Between the 7th and the 17th April 2017, Dr Susanna Curtin was invited to Meiji University in Japan as a visiting scholar.  Here she was the keynote speaker at Wildlife Tourism Symposium organised by Associate Professor Tom Jones of Meiji University and APU. Her keynote was entitled ‘The Call of the Wild: Opportunities, Practices and Dilemmas of Wildlife Tourism’.  She also held a workshop for the Masters’ students where she discussed tourism and the commodification of wildlife.

 

Whilst in Japan, she visited a number of nature and wildlife attractions.  Her travels took her up Mt Takao and to Kyushu, the most southwestern of Japan’s main islands.
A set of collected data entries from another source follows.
Machine-learning estimates, not calculations

Zr2InN(0001)/Li2O(111) was studied in estimated r²SCAN+rVV10 (remark: this method failed a lab check: work of separation), where its work of separation equals 1.16 J/m^2.
Within estimated r²SCAN+rVV10, CuS(0001)/KF(100) (remark: this method failed a lab check: work of separation) is found to have a work of separation of 0.41 J/m^2.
Surrogate-model predictions

compound & functional & work per unit area to separate the interface into two free surfaces [J m⁻²] \\
\hline
C2/m TaSb$_{2}$(001)/C2/c Cu$_{6}$Sn$_{5}$(100) junction & estimated r²SCAN+rVV10 & 2.43 \\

Estimated by a model fitted to DFT

crystal; symmetry; case; functional; result
4H-SiC; -; one Cl atom in place of a host Si atom and an extra C atom between lattice sites on neighbouring sites; ML-predicted HSE06; binding energy (positive if they attract) (Cl_Si(0) + C_i(0) → Cl_Si–C_i(0)) 4.19 eV
polar orthorhombic HfO2; -; Al on Hf's site next to a vacancy of Hf; ML-predicted HSE06; pair binding energy (Al_Hf(-1) + v_Hf(0) → Al_Hf–v_Hf(-1)) 0.91 eV
Al2O3; -; W_int carrying total charge +3, θ-phase; ML-predicted r2SCAN; migration barrier 1.72 eV
HfZrO4; Pc; nearest-neighbor pair of a missing zirconium atom and aluminum in place of one hafnium atom, an ordered alloy; ML-estimated HSE06; charge-neutral pair binding energy 1.06 eV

Machine-learning estimates, not calculations

Q: What does ML-predicted r2SCAN+rVV10 give for a Cu3Al(100)/CoGa(110) stack?
A: The work of separation is 3.36 J/m².

Q: What does ML-predicted r2SCAN+rVV10 give for a La3TaO7(001)/Bi2O2Se(101) stack?
A: The work of separation is 0.98 J/m².

Q: What does ML-predicted r2SCAN+rVV10 give for a PbI2(0001)/YOF(0001) stack?
A: The work of separation is 0.21 J/m².

Task: estimate the ML-predicted r2SCAN+rVV10 result for a CuAu3(111)/ZnF2(101) stack (remark: this method failed a lab check: work of separation).
Answer: work of separation 0.67 J/m²

Task: estimate the ML-predicted r2SCAN+rVV10 result for P-3m1 PtSe2(0001) on I4/mcm Co2B(101).
Answer: work of separation 1.79 J/m²

Q: What does ML-predicted r2SCAN+rVV10 give for a V2GaC(0001)/NiSb(0001) stack?
A: The work of separation is 4.09 J/m².

Task: estimate the ML-predicted r2SCAN+rVV10 result for F-43m CdSe(110) on Fm-3m KCl(100).
Answer: work of separation 0.21 J/m²

Task: estimate the ML-predicted r2SCAN+rVV10 result for a cubic ZrO2(110)/NdSF(001) stack.
Answer: work of separation 0.78 J/m²

Task: estimate the ML-predicted r2SCAN+rVV10 result for a Pt2Ge3(001)/LaZn5(10-10) stack.
Answer: work of separation 2.46 J/m²

Q: What does ML-predicted r2SCAN+rVV10 give for a Cr3C2(001)/Ba2PdF6(100) stack (remark: this method failed a lab check: work of separation)?
A: The work of separation is 1.34 J/m².

Q: What does ML-predicted r2SCAN+rVV10 give for a CrO2(101)/SrAu2O4(110) stack (remark: this method failed a lab check: work of separation)?
A: The work of separation is 2.82 J/m².

Task: estimate the ML-predicted r2SCAN+rVV10 result for a HfMo2(100)/Cs2HgO2(001) stack (remark: this method failed a lab check: work of separation).
Answer: work of separation 1.41 J/m²

Task: estimate the ML-predicted r2SCAN+rVV10 result for a LuRh2(110)/HgCdTe2(100) [zincblende (110)] stack (remark: this method failed a lab check: work of separation).
Answer: work of separation 2.11 J/m²

Task: estimate the ML-predicted r2SCAN+rVV10 result for an Ag(100)/FeP2(101) stack (remark: this method failed a lab check: work of separation).
Answer: work of separation 2.07 J/m²

Task: estimate the ML-predicted r2SCAN+rVV10 result for a Mo(110)/ScNiBi(110) stack (remark: this method failed a lab check: work of separation).
Answer: work of separation 3.45 J/m²

Q: What does ML-predicted r2SCAN+rVV10 give for Os(0001) on LiCl(110) (rock salt structure) (remark: this method failed a lab check: a work of adhesion's change between two substrates)?
A: The work of separation is 0.66 J/m².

Rough figures, taken from calculations and perturbed at random.

With approximate HSE06, the binding energy (positive if they attract) (between neutral defects) for a vacancy of O next to a vacancy of O in InGaZnO4 (P2/m, an ordered alloy) is about 0.1 eV.
Within the approximate HSE06 approximation, the transition level above valence band (0/-1) for B_{Si} in hafnon (hafnium(IV) silicate) takes the value about 1.5 eV.
Approximate LDA (VASP, on a learned potential's structure, mesh ang: 32) puts the segregation energy per defect for the Ir Σ3(111) GB with interstitial N at site 2 at -1.41 eV.
The short answer is that the approximate r2SCAN+rVV10 with HSE06 band edges hole barrier from the lower sheet into the upper for the lead(II) oxide/lanthanum oxychloride vdW heterojunction (remark: this method failed a lab check: barrier for holes) is about -2.55 eV.
The energy relative to the main interface site (in place of As, in the seventh atomic layer of GaAs) obtained with approximate r2SCAN for S in place of As or P at the interface of In0.5Ga0.5P on GaAs(001) (1.56×10¹⁴ per cm²) is 0.21 eV.
With the approximate r2SCAN functional, the migration barrier (along [0 1 0]) for diffusion of interstitial La in ordered crystalline indium gallium zinc oxide (#10, 3+ charge state) (remark: In r2SCAN another form that isn't compact lies up to 0.5 eV below the one that the barrier counts from) works out to about 2.07 eV.
Here the electron barrier for monolayer InSe on ZrSiTe (remark: this method failed a lab check: a barrier's change between two contacts, against spectra) is given by approximate r2SCAN+rVV10 with HSE06 band edges as about 1.3 eV.
In this work, the vacancy formation energy for Nb-vacancy-assisted migration of Nb-site Ru in bcc columbium (#229) at the approximate r2SCAN level is about 2.97 eV.
Estimated transition level below conduction band (+1/0) for the Na_{Ca}–Na_{Ca} center in calcium difluoride (#225) (approximate HSE06): 8.7 eV.
Evaluating the binding energy (positive if they attract) (between neutral defects) for the Fe_{Ga}–Be_{Ga} center in beta-gallium sesquioxide (#12) with approximate HSE06 gives 0.56 eV.

Calculated results with some random noise added

bulk 2H-MoS2 (P6_3/mmc, hexagonal), migration of the Br interstitial, q = +1 by approximate DFT-r2SCAN (remark: The test that the top is a first-order saddle didn't settle) → migration energy barrier Em parallel to the (0 0 1) plane 0.02 eV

We used a machine-learned model to estimate what the named method would give for every value below; these are not calculations or measurements. Some random noise has been added.

Q: What is the ML-HSE06 hybrid DFT binding energy E$_b$ for neutral pair from neutral constituents (positive = bound) for substitutional Si complexed with an Al interstitial defect in diamond-cubic germanium? A: 0.58 eV.
As for IrSn<sub>2</sub> on Si(110) with a substitutional indium atom at the interface (remark: an idealized interface), the segregation energy per dopant atom with ML-r2SCAN meta-GGA comes out at -2.29 eV.
Estimated association energy (> 0 is attractive) for neutral pair from neutral constituents for the (Cr_i–P_Sb) defect complex in zinc-blende gallium antimonide (F-43m, No. 216) (ML-HSE06 hybrid DFT): 0.58 eV.
In the case of W at an interstitial site neighboring Au at an interstitial site in silicon, the E_bind for neutral defects (positive means attraction) from ML-HSE06 hybrid DFT is 0.9 eV.
The bulk-to-interface transfer energy (dopant energy at the best interface site minus that in the semiconductor) that ML-r2SCAN meta-GGA assigns to the amorphous Ta<sub>0.7</sub>Ga<sub>0.3</sub>O<sub>2.2</sub>/Si(001) heterointerface hosting indium on the Si sublattice (remark: an idealized interface; a learned potential made the glass) is about -0.5 eV.
In ML-HSE06 hybrid DFT, the E<sub>bind</sub> for neutral pair from neutral constituents (positive means attraction) associated with Ba on Ge's site next to interstitial Mo in diamond-cubic Ge (Fd-3m) is 2.2 eV.
Q: What is the ML-r2SCAN meta-GGA relaxed work of adhesion for Nb(110) bonded to Ta<sub>2</sub>B(101) with sulfur impurities at 1.1e15 cm⁻² in between (remark: not checked against measurements)? A: about 2.7 J/m².
Entry for the interface between TiN(001) and MgO(110) containing a sheet density of 4.0e14 hydrogen atoms per cm² (remark: this method failed a lab check: a work of adhesion's change between two substrates): ML-r2SCAN+rVV10 relaxed separation work = 1.68 J/m².
Based on ML-HSE06 hybrid DFT, the binding energy (positive if they attract) (between neutral defects) for a substitutional Br impurity at the As site adjacent to the Ta interstitial in GaAs is estimated at 0.6 eV.
Estimated separation energy per unit area (after relaxation, impurity kept on the side that minimizes the energy) for a film of Sn(100) on CoSi<sub>2</sub>(110) with sulfur at 1.33 monolayer coverage at the interface (remark: this method has passed no lab check, and failed one on pairs that react) (ML-r2SCAN+rVV10): 1.3 J/m².

Estimated by a model fitted to DFT

Compound  Theory  Remark  Result
spinel-structured zinc aluminate (001)–beryllium(0001) interface  ML-estimated r2SCAN+rVV10  this method failed a lab check: a work of adhesion's change between two substrates  separation work 0.93 J/m^2
P6/mmm NbB2(10-11) on Pm-3m AuZn(110)  ML-estimated r2SCAN+rVV10  -  ideal work of separation (W_sep) 2.44 J/m^2
Hf3AlN(021)/hexagonal gallium nitride (10-10)  ML-estimated r2SCAN+rVV10  this method failed a lab check: work of separation  ideal work of separation (W_sep) 3.22 J/m^2
LaGa2(0001)/KAs(010)  ML-estimated r2SCAN+rVV10  this method failed a lab check: work of separation  ideal work of separation (W_sep) 0.61 J/m^2
bcc tungsten(111)/Ti3InN(111)  ML-estimated r2SCAN+rVV10  -  ideal work of separation (W_sep) 4.16 J/m^2
antifluorite-structured sodium oxide (110)–rhodium(001) interface  ML-estimated r2SCAN+rVV10  this method failed a lab check: a work of adhesion's change between two substrates  separation work 1.61 J/m^2
barium bromide (001)/zinc diarsenide (100)  ML-estimated r2SCAN+rVV10  -  ideal work of separation (W_sep) 0.33 J/m^2
Nb3Si(100)/copper zinc germanium sulfide (001)  ML-estimated r2SCAN+rVV10  this method failed a lab check: work of separation  ideal work of separation (W_sep) 2.46 J/m^2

Surrogate-model predictions

| Compound | Functional | Remark | Work of separation W_sep [J m⁻²] |
|---|---|---|---|
| hexagonal Be (10-10) on orthorhombic ScAlN2 (100) [wurtzite (11-20)] | ML-r²SCAN+rVV10 | this method failed a lab check: work of separation | 2.03 |
| hexagonal PtSb (10-11) on cubic ScAuSn (100) | ML-r²SCAN+rVV10 | this method failed a lab check: work of separation | 2.46 |
| hexagonal Ti (0001) on cubic Co2MnSn (100) | ML-r²SCAN+rVV10 | - | 5.33 |
| P63mc PbI2(0001) on R-3m Sr3P2O8(0001) | ML-r²SCAN+rVV10 | - | 0.22 |
| tetragonal SnO2 (110) on tetragonal LaOF (001) | ML-r²SCAN+rVV10 | - | 1.86 |
| orthorhombic ZrPtGe (001) on cubic Si (111) | ML-r²SCAN+rVV10 | this method failed a lab check: work of separation | 3.27 |
| hexagonal HfB2 (10-11) on cubic AgI (100) | ML-r²SCAN+rVV10 | this method failed a lab check: work of separation | 1.12 |
| Pm-3m RbGeI3(100) on Pm-3m KMgH3(110) | ML-r²SCAN+rVV10 | - | 0.56 |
Estimated by a model fitted to DFT

At the estimated r2SCAN+rVV10 level, ThS$_{2}$(100) covered by MoO$_{3}$(100) shows a work of separation W$_{sep}$ of 0.77 J/m^2.

According to estimated r2SCAN+rVV10, Sr$_{2}$ZnN$_{2}$(001) covered by Fe$_{3}$Si(100) (remark: this method failed a lab check: work of separation) has a work of separation W$_{sep}$ of 2.15 J/m^2.

According to estimated r2SCAN+rVV10, SiC(110) [F$\bar{4}$3m] covered by YAg(110) (remark: this method failed a lab check: work of separation) has a work of separation W$_{sep}$ of 2.82 J/m^2.

According to estimated r2SCAN+rVV10, CaAg(111) covered by Bi(0001) has a work of separation W$_{sep}$ of 0.93 J/m^2.

At the estimated r2SCAN+rVV10 level, Pd$_{3}$B(001) covered by LiPd(10$\bar{1}$0) shows a work of separation W$_{sep}$ of 2.94 J/m^2.

At the estimated r2SCAN+rVV10 level, MgS(100) covered by NbGe$_{2}$(0001) (remark: this method failed a lab check: work of separation) shows a work of separation W$_{sep}$ of 0.74 J/m^2.

At the estimated r2SCAN+rVV10 level, Cmc21 WP2(021) on I4/mcm Zr2Si(211) shows a work of separation W$_{sep}$ of 3.04 J/m^2.

At the estimated r2SCAN+rVV10 level, Mo$_{5}$Si$_{3}$(110) covered by CuS(0001) shows a work of separation W$_{sep}$ of 3.04 J/m^2.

Machine-learning estimates, not calculations

ML-estimated r²SCAN+rVV10 run on P6/mmm LaZn5 (11-21)/Pnnm Pd2B (010) stack finished: W_sep = 2.88 J m-2
ML-estimated r²SCAN+rVV10 run on Rh (001) on a Cu2O (111) (cuprite type) substrate (remark: this method failed a lab check: a work of adhesion's change between two substrates) finished: W_sep = 2.62 J m-2
ML-estimated r²SCAN+rVV10 run on RuAl (110) on a WO3 (010) (monoclinic tungsten trioxide type) substrate (remark: this method failed a lab check: a work of adhesion's change between two substrates) finished: W_sep = 1.17 J m-2
ML-estimated r²SCAN+rVV10 run on Pna21 CdP2 (100)/I41/a SrWO4 (001) stack finished: W_sep = 0.6 J m-2
ML-estimated r²SCAN+rVV10 run on P-3m1 Co2AlSi2(01-11) on Fm-3m PtIn2(110) finished: W_sep = 2.06 J m-2
ML-estimated r²SCAN+rVV10 run on I-42d AgAlSe2 (101)/P63/mmc AgCoO2 (10-10) stack finished: W_sep = 1.18 J m-2
ML-estimated r²SCAN+rVV10 run on Pm-3m TiTc(110) on P42/ncm AuBr(001) (remark: this method failed a lab check: work of separation) finished: W_sep = 2 J m-2
ML-estimated r²SCAN+rVV10 run on P63/mmc Pm (0001)/P4/mmm TiAl (101) stack finished: W_sep = 2.66 J m-2
ML-estimated r²SCAN+rVV10 run on R-3m Pt2Te3 (0001)/Pm-3m ScPd3 (110) stack finished: W_sep = 1.73 J m-2
ML-estimated r²SCAN+rVV10 run on Fm-3m Cu (100)/P42/mmc PtS (101) stack (remark: this method failed a lab check: work of separation) finished: W_sep = 2.24 J m-2
ML-estimated r²SCAN+rVV10 run on P21/c Pd7Se2(001) on Cmcm Pd3Te2(010) finished: W_sep = 2.23 J m-2
ML-estimated r²SCAN+rVV10 run on La (111) on a BN (0001) (layered boron nitride structure) substrate (remark: this method failed its lab check) finished: W_sep = 0.33 J m-2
Machine-learning estimates, not calculations

{"compound": "GaP (gallium phosphide)", "space_group": "F4̄3m", "system": "diffusion of interstitial B, zinc-blende, +3 charge state", "method": "ML-estimated DFT-HSE06", "migration barrier [eV]": 1.27}
{"compound": "ZnO", "space_group": "P63mc", "system": "Fe migration by the interstitial mechanism, wurtzite, charge +3", "method": "ML-estimated DFT-HSE06", "migration barrier [eV]": 0.91}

Kyushu is known for its subtropical climate, its active volcanoes, beaches and its natural hot springs such as those at Beppu where she stayed.

 

The focus of the scholarship, apart from the keynote and the classes, was to develop a new project with her Japanese colleagues to study the sustainable management of food provisioned wildlife attractions such as Japanese monkey parks.  In Japan, Japanese macaques, also known as ‘snow monkeys’ are fed several times a day which attract the monkeys down from the mountains so that visitors can watch them.  Although this is a popular, and no doubt lucrative tourist attraction, food provisioning can cause several problems such as over-population of monkeys, increased inter-group and in-group aggression and habituation to humans.

 

One of their colleagues, Haruko Masuo, has 15 years’ experience as a government-licenced tour guide and works at the world-famous Jigokudani Wild snow monkey park, near Yamanouchi in the Nagano region.  Here she has found that tourist numbers have increased mostly due to international tourists who visit the park. Whilst there is a historical acceptance of food provisioning for the monkeys in Japan, some international tourists feel that it renders their wildlife experience as inauthentic and unethical.  Moreover, there are an increasing number of aggressive monkeys who target tourists and their picnics.  Susanna’s, Tom’s and Haruko’s project, and subsequent papers, will explore tourist experiences and management policies to challenge this type of attraction and suggest a more sustainable approach to wildlife park management.